The combination sent antimony to highs not seen since a spike in all metals in 2022 following Russia's invasion of Ukraine.
Antimony is widely used as a fire retardant and also in photovoltaics, lead-acid batteries and cable sheathing. The US, EU, Canada, India, Australia and others have designated it a critical mineral because of its limited availability outside China, which dominates production and refining.
Record high gold prices are spurring gold miners that also produce antimony to put the niche metal on the back burner while targeting their primary commodity.
That is the case for PJSC Polyus' Olimpiada mine in Russia, Nils Backeberg, founder and director of Project Blue, a critical minerals supply chain market intelligence firm, said in a Jan. 22 note. Olimpiada was the world's No. 4 top-producing gold mine in 2022, according to S&P Global Market Intelligence Data.
"Project Blue expects the market balance to remain tight in 2024," Backeberg said. "The only significant and sustainable relief is a new Chinese-owned joint venture gold-antimony project in Tajikistan."

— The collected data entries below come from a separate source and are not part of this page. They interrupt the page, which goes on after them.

Zn0.88Mn0.12Te has a gap of 2.32 eV. Another example is Zn0.59Be0.41Se, with a gap of 3.64 eV. Zinc diiodide is known to have a gap of about 4.75 eV. For zinc iron oxide (ZnFe₂O₄), E_g = 1.9 eV. E_g(Zn0.51Mn0.49Ga2Se4) = 2.38 eV. Li₂ZnGeS₄ is characterized by a gap of 4.07 eV. For Cs₂ZnSn₃Se₈, the gap is approximately 2.12 eV. Zn0.07Ga0.93N0.93O0.07 is characterized by a gap of 2.89 eV. Cu2.07Zn1.06Ge0.86Si0.10Se4 possesses a gap of 1.36 eV. E_g(Na₂Zn₂S₃) = 3.6 eV.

Laboratory data

Task: give the experimental result for RbH (fcc).
Answer: unit cell a = 6.04 Å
Fe2TiO4 (Fd-3m, ulvospinel) was studied experimentally, and its density equals 4.8 g/cm³.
How wide is the band gap in Cu2.09Zn1.06Ge0.95Se4? It's around 1.31 eV. For zinc(II) fluoride (ZnF2), the band gap is about 7.0 eV. CuZn is a metal (E_g = 0 eV). The band gap is 3.21 eV in Zn2NCl, against 2.23 eV in Cd0.37Zn0.63Se. Ag2ZnGeS4 exhibits a band gap of approximately 2.5 eV.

Limited sources of new supply
Chinese companies own six of the 10 largest active mining properties with deposits of antimony, according to an analysis of Market Intelligence data.
North America lost its largest operating antimony mine in January 2023 with the closure of the Beaver Brook mine in Newfoundland and Labrador owned by China's Hunan Nonferrous Metals Corp. Ltd. The mine has started and stopped production several times since it opened in 1997, according to Project Blue. Operators blamed lower production and increased costs for the latest halt, according to a CBC News report.
Mandalay Resources Corp., owner of Costerfield, the only operating antimony mine in Australia, expects its 2024 antimony production to fall for a fourth straight year to a range of 1,100 to 1,500 metric tons, it said Jan. 16. The mine's antimony output peaked in 2020 at 3,903 metric tons, according to Market Intelligence data. Output in 2023 was 1,860 metric tons.
Project Blue projects that Costerfield's antimony output will shrink to roughly 1% of global mine supply, from 2%-4% in previous years.
The US has a major antimony project in development that could relieve supply problems and further President Joe Biden's goal of easing dependence on China for supplies.
The Stibnite gold-antimony mine in Idaho is set to become the only US source of mined antimony. It holds the fourth-largest antimony reserves and resources in the world, according to Market Intelligence data. Owner Perpetua Resources Corp. said Jan. 2 that it expects to receive an environmental impact statement in the second quarter and final record of decision in the fourth quarter from the US Forest Service. The project was awarded $15.5 million in Department of Defense funding in August 2023.